Guenthner, Andrew J., Hess, David M., Cash, Jessica J.
Journal of polymer science 2010 v.48 no.4 pp. 396-410
dimensional stability, evaporation, molecular weight, momentum, polymers, solidification, solvents, surface area, viscoelasticity
The morphology of sparse filament networks formed during photopolymerization-induced phase separation of mixtures of NOA81 (a UV-curable thiol-ene adhesive) in mixed cosolvents consisting of water, diglyme, and polyethers of varying molecular weight was investigated as a function of the molecular weight and relative amount of the polyethers used. During photopolymerization (50 mW/cm⁻² of 365 nm radiation for 60 s) of solutions containing 5 wt % NOA81 and a total oligo-ether or polyether to water ratio of 8:1 by weight, viscoelastic phase separation produced a sparse network of interconnected NOA81 filaments.

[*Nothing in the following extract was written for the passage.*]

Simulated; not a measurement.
{"formula": "C10H12N8O4", "space_group": "C2/c", "property": "spin–orbit splittings at the band edges", "method": {"name": "r²SCAN with spin–orbit coupling", "program": "dft", "known_error": "In our tests on 11 semiconductors with no atom heavier than tellurium, r²SCAN's split-off energies were typically 5% under the measured ones (in Carrier and Wei, arXiv:cond-mat/0403409), while its gaps are usually too narrow, and its spin splittings have had only one test against measurement (Sakano et al., arXiv:1205.3005)."}, "notes": ["The bands, and so the gap, were made self-consistent with spin–orbit coupling, with no atom moved.", "The crystal has an inversion, which with time reversal keeps every level twofold, so no band's spins are split.", "Coordinates of k are in the reciprocal axes of the conventional cell.", "The remaining notes are on the crystal's structure and ground state.", "In a crystal of molecules, the gap in r²SCAN+rVV10 was typically 35 to 45% narrower than by G₀W₀ in our tests."], "structure": {"cell": {"a": 19.401, "b": 3.531, "c": 20.272, "beta": 113.25}, "sites": [["C", "8f", 0.1115, 0.01, 0.3948], ["C", "8f", 0.1134, 0.4101, 0.6802], ["C", "8f", 0.18, 0.1188, 0.9466], ["C", "8f", 0.1943, 0.0565, 0.0202], ["C", "8f", 0.2316, 0.3005, 0.9229], ["H", "8f", 0.0227, 0.369, 0.1002], ["H", "8f", 0.0412, 0.3538, 0.2178], ["H", "8f", 0.089, 0.4114, 0.5733], ["H", "8f", 0.1247, 0.4591, 0.7834], ["H", "8f", 0.1954, 0.1375, 0.6584], ["H", "8f", 0.207, 0.1497, 0.7482], ["O", "8f", 0.151, 0.1123, 0.5413], ["O", "8f", 0.2206, 0.3522, 0.859], ["N", "8f", 0.0549, 0.1167, 0.3522], ["N", "8f", 0.0702, 0.481, 0.6117], ["N", "8f", 0.0906, 0.492, 0.2314], ["N", "8f", 0.1802, 0.2452, 0.6974]], "relaxed_in": "r²SCAN+rVV10", "starting_structure": "a measured one from the Crystallography Open Database"}, "values": {"r²SCAN_gap_without_the_coupling_eV": 2.16, "r²SCAN_gap_with_the_coupling_eV": 2.16, "valence_top_at": "near k = (0.96, 0.12, −0.79)", "conduction_bottom_at": "Γ", "valence_spin_splitting_meV": 0, "valence_spin_splitting_coefficient_α_eV_Å": 0, "conduction_spin_splitting_meV": 0, "conduction_spin_splitting_coefficient_α_eV_Å": 0}, "ground_state": {"method": "r²SCAN+rVV10", "program": "dft", "energy_above_hull_meV_per_atom": 148, "magnetic_order": "none"}, "notes_on_the_results": {"notes": ["Without the coupling, neither edge is a threefold level that lies clear of the other bands, so no split-off energy is given."]}, "run_times": {"this_property": ["r²SCAN single point, 2 runs (68 atoms): 10 s (40 k-points) and 16 s (90 k-points) on 16 vCPUs (AMD EPYC).", "r²SCAN single point with band energies, 2 runs (68 atoms, 40 k-points): 30 s (bands at 18 k-points) and 44 s (bands at 49 k-points) on 16 vCPUs (Intel Xeon).", "r²SCAN+SOC single point with band energies (68 atoms, 40 k-points, with a search for the band edges over many further k-points): 99 s on 16 vCPUs (Intel Xeon).", "Together these used 53 vCPU-minutes."]}}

During the subsequent evaporation and/or solidification of the solvents, the network compacted significantly via a collapse process that was curtailed by increasing both the weight fraction and molecular weight of the nonvolatile polyether. The influence of mass and momentum transport processes on the collapse of the phase-separated network and the resultant final morphology was determined with the aid of dimensional analysis, leading to the identification of sedimentation and compaction driven by the motion of the interface as key factors. The networks exhibiting the least collapse combine a high level of interconnectivity and specific surface area with a low occupied volume fraction while being fabricated via a simple, template-free process.